**PROBLEM REQUIREMENTS:**
Using the text on security in Nigeria, answer the following, marking the answers (a), (b) and (c).
(a) In which part of Nigeria does the text place the serious security challenges posed by Boko Haram and ISWAP?
(b) Which three rudimentary weapons are named as examples of what vigilante groups carry?
(c) With which terrorist group does the text link the increase in terrorist attacks in Kenya?

**EXERCISE TEXT:**
Nigeria is experiencing a surge of diverse and overlapping security issues, with violence and crime affecting nearly every region of the country.

Boko Haram terrorist group and its faction, the Islamic State West Africa Province (ISWAP), continue to pose serious security challenges in Nigeria’s north-east, while tensions in the south-east rise due to increased attacks of Indigenous People of Biafra (IPOB).

There are also historically rooted communal conflicts related to farmer-herder clashes throughout the country. Some of these communal conflicts have transformed into organized crime in north-western Nigeria. The criminal gangs lay siege in rural communities, rustle cattle, loot farm produce, kidnap and kill civilians with lethal weapons such as assault rifles and submachine guns.

In its current form, it is even competing with the Boko Haram insurgency in terms of mortality and humanitarian consequences, prompting numerous calls for the Nigerian president to declare them terrorists.

Despite the deployment of more security personnel (including special forces) in conflict-affected communities and restrictions such as disconnecting telephone networks to prevent armed groups from communicating with one another, low levels of public trust inhibit the necessary cooperation to combat the security threats.

Trapped between armed groups and untrusted security personnel, were millions of civilians whose livelihoods were being destroyed. Many civilians form vigilante groups to confront and arrest terrorists, armed primarily with rudimentary weapons such as clubs, machetes, and, in some cases, local magic. These vigilante and community militia groups continue to thrive all over the country, and some State Governments have even supported or formalized them.

While some of these civilian self-defence efforts may have prevented violence in some communities, they have also had unintended consequences.

Apart from numerous allegations of human rights violations and growing suspicions of links with terrorists, their activities have an impact on broader conflict dynamics, particularly by displacing violence against civilians in other communities. When vigilante groups target suspected terrorists, the terrorists retaliate by targeting other civilians.

This creates a vicious circle of violence (regular vigilante attacks and subsequent terrorist retaliation), gradually escalating the conflicts into a full-fledged civil war.

To address the current complex security challenges, the Nigerian government should step up counter-terrorism operations while also developing a people-centred security strategy aimed at re-establishing trust with local communities. To integrate communities into a larger security network, the new strategy should include the development of community-led early warning and response mechanisms.

In this regard, Nigeria can benefit from Kenya’s collaborative conflict prevention approach. Kenya, like Nigeria, has experienced high levels of communal violence, which has impacted many parts of the country and encouraged an increase in terrorist attacks, linked with the Somali-based terrorist group Al-Shabaab.

However, Kenya demonstrates how integrating informal traditional systems into mainstream formal governance structures can help reduce violent conflicts.

**EXTRACTED MATERIAL:**
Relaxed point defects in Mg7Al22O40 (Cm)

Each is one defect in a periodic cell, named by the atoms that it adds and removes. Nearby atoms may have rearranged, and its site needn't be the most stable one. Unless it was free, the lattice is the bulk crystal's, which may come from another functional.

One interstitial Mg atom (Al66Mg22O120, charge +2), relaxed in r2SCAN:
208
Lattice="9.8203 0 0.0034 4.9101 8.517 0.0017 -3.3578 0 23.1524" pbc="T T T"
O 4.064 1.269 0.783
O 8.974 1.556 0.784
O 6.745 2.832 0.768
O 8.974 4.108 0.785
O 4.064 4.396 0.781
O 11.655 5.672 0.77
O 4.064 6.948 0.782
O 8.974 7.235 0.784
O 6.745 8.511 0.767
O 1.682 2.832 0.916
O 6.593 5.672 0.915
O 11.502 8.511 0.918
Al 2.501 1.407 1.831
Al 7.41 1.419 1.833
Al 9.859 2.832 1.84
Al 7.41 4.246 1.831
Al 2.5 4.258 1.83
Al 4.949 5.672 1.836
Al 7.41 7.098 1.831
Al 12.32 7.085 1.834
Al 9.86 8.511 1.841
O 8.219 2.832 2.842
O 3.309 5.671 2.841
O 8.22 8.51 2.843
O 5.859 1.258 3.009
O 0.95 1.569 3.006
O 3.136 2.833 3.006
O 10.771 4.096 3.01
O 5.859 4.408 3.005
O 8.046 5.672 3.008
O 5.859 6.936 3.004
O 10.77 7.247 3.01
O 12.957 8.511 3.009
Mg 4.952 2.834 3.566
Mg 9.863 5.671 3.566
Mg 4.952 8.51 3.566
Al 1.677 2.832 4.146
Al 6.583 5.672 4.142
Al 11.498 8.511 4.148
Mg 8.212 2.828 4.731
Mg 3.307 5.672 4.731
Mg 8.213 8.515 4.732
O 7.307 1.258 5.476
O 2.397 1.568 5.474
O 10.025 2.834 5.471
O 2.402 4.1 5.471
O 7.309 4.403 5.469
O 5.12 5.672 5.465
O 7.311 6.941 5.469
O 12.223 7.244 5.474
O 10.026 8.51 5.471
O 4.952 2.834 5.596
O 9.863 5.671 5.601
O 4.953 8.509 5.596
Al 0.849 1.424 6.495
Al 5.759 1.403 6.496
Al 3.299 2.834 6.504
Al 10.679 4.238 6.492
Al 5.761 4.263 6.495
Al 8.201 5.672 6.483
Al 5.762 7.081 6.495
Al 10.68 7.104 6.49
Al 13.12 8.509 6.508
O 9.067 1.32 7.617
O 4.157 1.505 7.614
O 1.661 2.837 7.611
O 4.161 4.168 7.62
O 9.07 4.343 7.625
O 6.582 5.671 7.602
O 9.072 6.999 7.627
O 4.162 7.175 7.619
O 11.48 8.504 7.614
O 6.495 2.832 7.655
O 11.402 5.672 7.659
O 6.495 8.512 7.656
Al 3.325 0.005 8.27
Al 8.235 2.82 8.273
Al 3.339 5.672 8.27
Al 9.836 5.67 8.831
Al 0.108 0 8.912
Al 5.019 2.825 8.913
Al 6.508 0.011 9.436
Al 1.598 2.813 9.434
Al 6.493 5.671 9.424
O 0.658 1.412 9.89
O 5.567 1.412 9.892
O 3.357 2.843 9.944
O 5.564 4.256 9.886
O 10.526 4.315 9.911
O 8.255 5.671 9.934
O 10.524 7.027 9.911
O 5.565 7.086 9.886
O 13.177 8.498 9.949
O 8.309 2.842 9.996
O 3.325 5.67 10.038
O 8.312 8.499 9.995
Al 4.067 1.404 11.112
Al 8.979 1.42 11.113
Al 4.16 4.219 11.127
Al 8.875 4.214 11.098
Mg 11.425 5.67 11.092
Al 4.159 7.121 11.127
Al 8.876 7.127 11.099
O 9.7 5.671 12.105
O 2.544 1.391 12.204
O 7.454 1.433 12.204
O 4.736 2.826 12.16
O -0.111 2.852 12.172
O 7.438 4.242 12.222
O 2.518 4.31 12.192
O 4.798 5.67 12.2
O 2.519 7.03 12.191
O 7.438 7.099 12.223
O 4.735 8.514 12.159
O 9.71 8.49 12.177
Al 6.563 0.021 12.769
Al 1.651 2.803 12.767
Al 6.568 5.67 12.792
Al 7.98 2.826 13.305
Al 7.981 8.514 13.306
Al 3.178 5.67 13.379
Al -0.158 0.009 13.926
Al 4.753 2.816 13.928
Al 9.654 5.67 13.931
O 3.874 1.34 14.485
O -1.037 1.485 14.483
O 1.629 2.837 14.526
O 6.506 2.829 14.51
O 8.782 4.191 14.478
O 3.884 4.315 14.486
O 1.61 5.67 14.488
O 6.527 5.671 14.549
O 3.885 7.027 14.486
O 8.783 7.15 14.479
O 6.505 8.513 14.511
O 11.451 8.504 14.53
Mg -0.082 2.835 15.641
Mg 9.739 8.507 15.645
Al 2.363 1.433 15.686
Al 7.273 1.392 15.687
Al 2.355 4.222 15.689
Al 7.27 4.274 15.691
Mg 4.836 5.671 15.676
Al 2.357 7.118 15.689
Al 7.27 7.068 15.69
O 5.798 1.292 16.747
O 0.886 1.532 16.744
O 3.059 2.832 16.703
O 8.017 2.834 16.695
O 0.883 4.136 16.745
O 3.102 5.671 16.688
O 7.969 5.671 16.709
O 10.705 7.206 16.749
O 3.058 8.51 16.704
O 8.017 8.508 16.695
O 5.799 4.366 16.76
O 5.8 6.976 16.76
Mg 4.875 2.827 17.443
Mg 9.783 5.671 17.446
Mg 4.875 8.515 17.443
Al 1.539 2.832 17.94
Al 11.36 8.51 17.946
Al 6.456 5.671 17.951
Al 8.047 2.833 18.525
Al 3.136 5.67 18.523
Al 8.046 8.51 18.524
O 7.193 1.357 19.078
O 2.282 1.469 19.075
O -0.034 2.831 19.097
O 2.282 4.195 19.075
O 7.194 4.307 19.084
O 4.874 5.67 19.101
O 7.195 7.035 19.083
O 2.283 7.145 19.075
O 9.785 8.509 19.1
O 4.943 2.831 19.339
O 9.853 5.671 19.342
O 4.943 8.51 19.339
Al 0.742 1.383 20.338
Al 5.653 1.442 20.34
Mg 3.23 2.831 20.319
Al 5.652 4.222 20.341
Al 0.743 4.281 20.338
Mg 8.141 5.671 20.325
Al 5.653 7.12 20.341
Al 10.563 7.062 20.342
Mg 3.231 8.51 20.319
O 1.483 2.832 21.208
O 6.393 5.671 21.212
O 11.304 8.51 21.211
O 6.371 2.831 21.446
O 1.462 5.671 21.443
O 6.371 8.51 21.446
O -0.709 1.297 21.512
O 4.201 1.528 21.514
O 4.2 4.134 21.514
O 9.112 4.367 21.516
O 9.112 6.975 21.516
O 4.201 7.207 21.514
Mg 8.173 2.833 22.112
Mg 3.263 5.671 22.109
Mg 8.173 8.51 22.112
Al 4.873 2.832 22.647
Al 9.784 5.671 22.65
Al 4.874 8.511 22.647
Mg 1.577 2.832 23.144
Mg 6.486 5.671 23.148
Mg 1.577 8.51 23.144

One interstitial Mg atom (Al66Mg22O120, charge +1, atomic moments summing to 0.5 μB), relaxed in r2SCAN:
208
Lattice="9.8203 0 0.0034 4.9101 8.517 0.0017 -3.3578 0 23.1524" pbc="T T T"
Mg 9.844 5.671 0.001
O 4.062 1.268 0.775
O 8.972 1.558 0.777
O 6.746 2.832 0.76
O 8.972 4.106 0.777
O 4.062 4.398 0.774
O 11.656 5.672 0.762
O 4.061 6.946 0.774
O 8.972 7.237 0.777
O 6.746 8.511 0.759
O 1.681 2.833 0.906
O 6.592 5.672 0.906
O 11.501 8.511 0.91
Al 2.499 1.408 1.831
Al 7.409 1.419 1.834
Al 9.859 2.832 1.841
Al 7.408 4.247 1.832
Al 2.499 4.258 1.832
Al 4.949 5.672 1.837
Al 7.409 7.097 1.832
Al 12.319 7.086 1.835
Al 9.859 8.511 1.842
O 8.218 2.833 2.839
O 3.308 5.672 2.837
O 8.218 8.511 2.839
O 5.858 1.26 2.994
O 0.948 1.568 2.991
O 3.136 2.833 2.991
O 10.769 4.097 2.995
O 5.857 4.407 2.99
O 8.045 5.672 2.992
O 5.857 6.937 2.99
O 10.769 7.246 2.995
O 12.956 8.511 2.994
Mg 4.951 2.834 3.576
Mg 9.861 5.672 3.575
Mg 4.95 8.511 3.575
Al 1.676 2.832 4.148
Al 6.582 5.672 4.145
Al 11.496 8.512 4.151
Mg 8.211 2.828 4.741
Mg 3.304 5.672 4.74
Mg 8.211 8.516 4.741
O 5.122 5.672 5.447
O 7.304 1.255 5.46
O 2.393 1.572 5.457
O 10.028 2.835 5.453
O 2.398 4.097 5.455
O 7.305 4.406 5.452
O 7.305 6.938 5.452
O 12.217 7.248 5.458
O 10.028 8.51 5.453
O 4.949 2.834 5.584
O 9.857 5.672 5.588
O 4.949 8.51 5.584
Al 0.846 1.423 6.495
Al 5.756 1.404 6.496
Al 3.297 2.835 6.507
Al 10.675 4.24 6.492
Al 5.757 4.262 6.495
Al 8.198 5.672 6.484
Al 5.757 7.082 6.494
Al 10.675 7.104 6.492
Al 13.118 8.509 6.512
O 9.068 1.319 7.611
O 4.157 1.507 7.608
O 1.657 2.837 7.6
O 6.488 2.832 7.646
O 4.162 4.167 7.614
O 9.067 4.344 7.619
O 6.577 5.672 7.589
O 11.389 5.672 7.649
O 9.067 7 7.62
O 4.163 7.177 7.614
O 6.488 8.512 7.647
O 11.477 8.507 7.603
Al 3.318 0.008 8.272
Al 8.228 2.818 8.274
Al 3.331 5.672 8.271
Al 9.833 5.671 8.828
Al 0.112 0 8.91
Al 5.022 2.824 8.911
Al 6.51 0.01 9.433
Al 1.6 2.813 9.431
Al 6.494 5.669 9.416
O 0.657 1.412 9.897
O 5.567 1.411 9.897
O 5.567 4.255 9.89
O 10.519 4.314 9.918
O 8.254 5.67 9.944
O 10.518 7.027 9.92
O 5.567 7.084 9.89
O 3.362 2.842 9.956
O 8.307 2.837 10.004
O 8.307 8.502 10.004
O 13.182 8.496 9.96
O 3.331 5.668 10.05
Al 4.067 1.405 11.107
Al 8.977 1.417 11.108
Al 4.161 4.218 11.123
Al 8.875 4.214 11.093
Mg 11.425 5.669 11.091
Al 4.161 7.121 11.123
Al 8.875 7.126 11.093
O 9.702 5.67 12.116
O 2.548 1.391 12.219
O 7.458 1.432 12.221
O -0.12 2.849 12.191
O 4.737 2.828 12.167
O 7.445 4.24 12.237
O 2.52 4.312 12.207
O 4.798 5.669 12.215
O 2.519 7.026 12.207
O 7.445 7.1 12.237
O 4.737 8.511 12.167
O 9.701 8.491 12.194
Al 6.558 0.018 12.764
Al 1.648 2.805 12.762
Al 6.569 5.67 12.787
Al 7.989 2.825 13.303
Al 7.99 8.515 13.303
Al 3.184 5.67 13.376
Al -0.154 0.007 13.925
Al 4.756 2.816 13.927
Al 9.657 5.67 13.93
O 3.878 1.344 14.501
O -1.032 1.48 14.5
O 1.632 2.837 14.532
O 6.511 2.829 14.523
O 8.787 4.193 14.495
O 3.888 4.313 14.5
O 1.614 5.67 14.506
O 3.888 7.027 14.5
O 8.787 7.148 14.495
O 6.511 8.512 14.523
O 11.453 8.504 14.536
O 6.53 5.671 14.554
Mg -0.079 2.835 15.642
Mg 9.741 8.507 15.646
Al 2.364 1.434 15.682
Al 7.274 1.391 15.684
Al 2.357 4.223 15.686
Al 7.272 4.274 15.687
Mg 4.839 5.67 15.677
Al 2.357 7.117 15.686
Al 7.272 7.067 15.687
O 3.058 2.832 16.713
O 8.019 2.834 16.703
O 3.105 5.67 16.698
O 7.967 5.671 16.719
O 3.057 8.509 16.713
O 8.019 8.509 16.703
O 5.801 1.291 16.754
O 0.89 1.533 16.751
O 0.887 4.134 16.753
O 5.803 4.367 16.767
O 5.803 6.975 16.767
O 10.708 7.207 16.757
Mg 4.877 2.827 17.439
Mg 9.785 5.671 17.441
==
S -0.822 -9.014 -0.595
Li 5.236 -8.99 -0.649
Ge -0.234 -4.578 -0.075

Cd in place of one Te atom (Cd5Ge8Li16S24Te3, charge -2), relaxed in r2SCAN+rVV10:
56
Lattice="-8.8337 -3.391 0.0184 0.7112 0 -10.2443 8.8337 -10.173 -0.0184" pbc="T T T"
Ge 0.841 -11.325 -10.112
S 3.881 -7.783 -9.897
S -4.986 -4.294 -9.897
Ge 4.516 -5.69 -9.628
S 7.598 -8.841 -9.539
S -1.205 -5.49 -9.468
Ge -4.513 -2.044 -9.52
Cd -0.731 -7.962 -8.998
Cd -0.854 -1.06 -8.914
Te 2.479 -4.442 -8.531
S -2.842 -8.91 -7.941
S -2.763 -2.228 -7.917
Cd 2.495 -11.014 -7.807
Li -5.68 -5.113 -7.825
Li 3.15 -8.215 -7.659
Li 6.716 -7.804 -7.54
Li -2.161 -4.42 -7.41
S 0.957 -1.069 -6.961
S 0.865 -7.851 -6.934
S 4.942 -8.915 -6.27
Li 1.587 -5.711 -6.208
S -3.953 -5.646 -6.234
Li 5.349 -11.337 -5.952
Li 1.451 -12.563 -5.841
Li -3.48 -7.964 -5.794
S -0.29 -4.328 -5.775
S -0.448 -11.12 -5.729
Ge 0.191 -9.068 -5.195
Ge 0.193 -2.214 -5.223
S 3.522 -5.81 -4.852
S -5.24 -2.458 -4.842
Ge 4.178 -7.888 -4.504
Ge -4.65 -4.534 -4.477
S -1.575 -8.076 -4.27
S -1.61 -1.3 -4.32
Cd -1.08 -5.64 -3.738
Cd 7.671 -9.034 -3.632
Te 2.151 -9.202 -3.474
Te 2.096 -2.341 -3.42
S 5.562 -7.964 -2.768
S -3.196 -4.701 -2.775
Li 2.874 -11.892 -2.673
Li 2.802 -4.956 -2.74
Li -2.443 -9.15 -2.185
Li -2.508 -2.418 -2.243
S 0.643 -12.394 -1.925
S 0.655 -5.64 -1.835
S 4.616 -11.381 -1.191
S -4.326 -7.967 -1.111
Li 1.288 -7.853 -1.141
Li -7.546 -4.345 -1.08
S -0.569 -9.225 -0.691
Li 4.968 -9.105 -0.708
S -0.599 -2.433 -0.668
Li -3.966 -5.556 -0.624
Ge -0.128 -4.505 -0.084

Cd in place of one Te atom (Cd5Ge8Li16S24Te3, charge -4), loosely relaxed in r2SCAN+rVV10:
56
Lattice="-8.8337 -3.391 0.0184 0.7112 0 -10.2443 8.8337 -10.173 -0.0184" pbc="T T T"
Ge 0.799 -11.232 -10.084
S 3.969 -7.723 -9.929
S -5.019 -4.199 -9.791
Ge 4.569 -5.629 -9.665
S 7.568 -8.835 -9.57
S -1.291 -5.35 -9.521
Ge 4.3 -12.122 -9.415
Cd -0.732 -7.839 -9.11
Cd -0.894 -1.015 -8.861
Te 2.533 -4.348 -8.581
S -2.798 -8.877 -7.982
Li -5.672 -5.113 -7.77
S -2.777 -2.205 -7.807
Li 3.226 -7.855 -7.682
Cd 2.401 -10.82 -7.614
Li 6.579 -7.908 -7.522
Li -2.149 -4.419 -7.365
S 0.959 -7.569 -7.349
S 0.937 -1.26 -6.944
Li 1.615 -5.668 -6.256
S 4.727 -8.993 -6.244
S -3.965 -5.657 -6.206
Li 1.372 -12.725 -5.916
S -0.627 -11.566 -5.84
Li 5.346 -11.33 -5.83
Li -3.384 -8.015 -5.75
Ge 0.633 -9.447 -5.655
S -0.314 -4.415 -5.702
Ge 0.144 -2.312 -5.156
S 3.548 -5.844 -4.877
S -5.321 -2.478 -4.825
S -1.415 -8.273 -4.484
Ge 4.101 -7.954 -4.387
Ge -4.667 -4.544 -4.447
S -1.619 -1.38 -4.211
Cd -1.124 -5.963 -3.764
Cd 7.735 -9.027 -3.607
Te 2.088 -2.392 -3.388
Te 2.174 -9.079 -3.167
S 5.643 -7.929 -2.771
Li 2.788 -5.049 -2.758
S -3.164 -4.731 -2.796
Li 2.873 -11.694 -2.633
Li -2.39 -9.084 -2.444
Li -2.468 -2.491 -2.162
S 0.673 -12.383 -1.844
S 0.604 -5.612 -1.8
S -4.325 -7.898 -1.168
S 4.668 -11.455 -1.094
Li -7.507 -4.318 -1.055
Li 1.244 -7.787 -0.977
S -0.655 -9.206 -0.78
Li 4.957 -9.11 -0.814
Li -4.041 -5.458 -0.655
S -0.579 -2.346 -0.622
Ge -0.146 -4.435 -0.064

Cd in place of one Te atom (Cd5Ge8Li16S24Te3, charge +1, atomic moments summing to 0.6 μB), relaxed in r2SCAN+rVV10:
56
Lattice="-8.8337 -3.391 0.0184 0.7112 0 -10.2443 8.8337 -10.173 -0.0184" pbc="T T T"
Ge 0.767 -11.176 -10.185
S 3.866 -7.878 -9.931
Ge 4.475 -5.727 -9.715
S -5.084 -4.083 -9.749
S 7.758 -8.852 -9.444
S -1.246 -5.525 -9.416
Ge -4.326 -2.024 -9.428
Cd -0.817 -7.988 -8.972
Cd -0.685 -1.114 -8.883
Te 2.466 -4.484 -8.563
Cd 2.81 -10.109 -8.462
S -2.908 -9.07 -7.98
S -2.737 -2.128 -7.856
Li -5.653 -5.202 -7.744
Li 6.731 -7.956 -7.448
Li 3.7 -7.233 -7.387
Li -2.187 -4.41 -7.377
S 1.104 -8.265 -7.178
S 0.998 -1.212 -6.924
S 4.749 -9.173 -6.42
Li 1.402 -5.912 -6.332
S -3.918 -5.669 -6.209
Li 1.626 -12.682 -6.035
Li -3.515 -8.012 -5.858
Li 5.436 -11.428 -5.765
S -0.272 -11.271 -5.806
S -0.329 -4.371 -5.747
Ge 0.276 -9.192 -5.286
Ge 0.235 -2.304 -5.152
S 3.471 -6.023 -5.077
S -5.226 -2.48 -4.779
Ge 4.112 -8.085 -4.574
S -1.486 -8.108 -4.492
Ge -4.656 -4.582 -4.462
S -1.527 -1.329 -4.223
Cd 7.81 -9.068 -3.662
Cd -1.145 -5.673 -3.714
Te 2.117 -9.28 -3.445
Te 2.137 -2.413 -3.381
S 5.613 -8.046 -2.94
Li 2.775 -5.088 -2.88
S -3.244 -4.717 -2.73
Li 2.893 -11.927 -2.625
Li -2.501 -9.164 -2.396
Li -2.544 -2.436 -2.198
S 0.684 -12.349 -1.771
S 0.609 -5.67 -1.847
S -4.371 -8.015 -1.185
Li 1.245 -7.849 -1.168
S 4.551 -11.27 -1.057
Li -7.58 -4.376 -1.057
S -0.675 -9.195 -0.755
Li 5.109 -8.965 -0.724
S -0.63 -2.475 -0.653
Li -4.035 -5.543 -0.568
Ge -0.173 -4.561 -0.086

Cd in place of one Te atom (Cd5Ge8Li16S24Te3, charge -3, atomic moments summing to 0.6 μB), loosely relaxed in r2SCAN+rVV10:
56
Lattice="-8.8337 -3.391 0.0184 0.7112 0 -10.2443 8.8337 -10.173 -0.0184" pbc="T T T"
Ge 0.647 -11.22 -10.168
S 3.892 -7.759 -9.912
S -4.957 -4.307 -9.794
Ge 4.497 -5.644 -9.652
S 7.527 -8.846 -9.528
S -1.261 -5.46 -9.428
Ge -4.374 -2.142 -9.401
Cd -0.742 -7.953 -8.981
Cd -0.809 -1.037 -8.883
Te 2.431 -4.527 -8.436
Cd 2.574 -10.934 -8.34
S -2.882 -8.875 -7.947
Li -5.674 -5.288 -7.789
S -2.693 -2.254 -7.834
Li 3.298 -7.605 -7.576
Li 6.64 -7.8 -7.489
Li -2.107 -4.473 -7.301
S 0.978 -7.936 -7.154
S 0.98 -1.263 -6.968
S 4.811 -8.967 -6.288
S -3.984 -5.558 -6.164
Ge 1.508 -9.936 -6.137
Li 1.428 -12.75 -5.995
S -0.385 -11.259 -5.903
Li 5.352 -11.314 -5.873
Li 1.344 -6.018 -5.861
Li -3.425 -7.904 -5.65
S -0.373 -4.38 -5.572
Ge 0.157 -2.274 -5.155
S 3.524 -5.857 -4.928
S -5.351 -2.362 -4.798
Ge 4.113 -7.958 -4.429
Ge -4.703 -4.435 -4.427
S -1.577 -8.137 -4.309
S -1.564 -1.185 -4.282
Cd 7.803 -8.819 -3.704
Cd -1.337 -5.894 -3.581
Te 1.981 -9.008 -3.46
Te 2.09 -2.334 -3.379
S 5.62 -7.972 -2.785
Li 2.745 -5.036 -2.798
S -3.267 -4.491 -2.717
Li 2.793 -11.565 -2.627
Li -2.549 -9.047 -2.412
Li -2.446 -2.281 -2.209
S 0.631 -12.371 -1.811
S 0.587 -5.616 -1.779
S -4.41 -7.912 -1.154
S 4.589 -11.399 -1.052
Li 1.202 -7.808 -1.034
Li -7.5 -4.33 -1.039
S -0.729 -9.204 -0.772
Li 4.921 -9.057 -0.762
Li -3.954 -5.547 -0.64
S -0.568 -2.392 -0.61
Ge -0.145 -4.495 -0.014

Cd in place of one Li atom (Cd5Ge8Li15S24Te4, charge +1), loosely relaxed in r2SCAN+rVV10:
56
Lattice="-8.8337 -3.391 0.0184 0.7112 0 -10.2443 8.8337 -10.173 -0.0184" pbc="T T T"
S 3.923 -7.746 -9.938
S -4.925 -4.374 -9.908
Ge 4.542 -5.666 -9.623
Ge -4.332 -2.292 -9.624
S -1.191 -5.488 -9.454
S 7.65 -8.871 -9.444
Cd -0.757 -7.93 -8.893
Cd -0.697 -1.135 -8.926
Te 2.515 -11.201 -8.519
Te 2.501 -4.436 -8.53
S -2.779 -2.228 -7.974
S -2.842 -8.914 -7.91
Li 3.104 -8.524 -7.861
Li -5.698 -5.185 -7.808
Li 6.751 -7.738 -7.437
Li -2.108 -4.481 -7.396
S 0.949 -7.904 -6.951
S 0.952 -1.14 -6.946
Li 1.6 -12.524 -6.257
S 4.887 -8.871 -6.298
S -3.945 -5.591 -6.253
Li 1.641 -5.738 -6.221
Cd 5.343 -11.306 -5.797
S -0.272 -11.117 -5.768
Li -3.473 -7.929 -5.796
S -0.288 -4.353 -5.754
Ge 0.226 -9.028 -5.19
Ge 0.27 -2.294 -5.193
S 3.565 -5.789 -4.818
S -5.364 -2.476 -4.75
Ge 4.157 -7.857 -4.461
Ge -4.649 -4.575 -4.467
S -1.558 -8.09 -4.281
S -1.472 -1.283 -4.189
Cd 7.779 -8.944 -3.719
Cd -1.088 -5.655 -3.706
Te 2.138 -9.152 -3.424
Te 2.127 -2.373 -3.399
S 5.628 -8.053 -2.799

**REPLY TO THE TASK:**
(a) The north-east.
(b) Clubs, machetes and, in some cases, local magic.
(c) Al-Shabaab, the Somali-based terrorist group.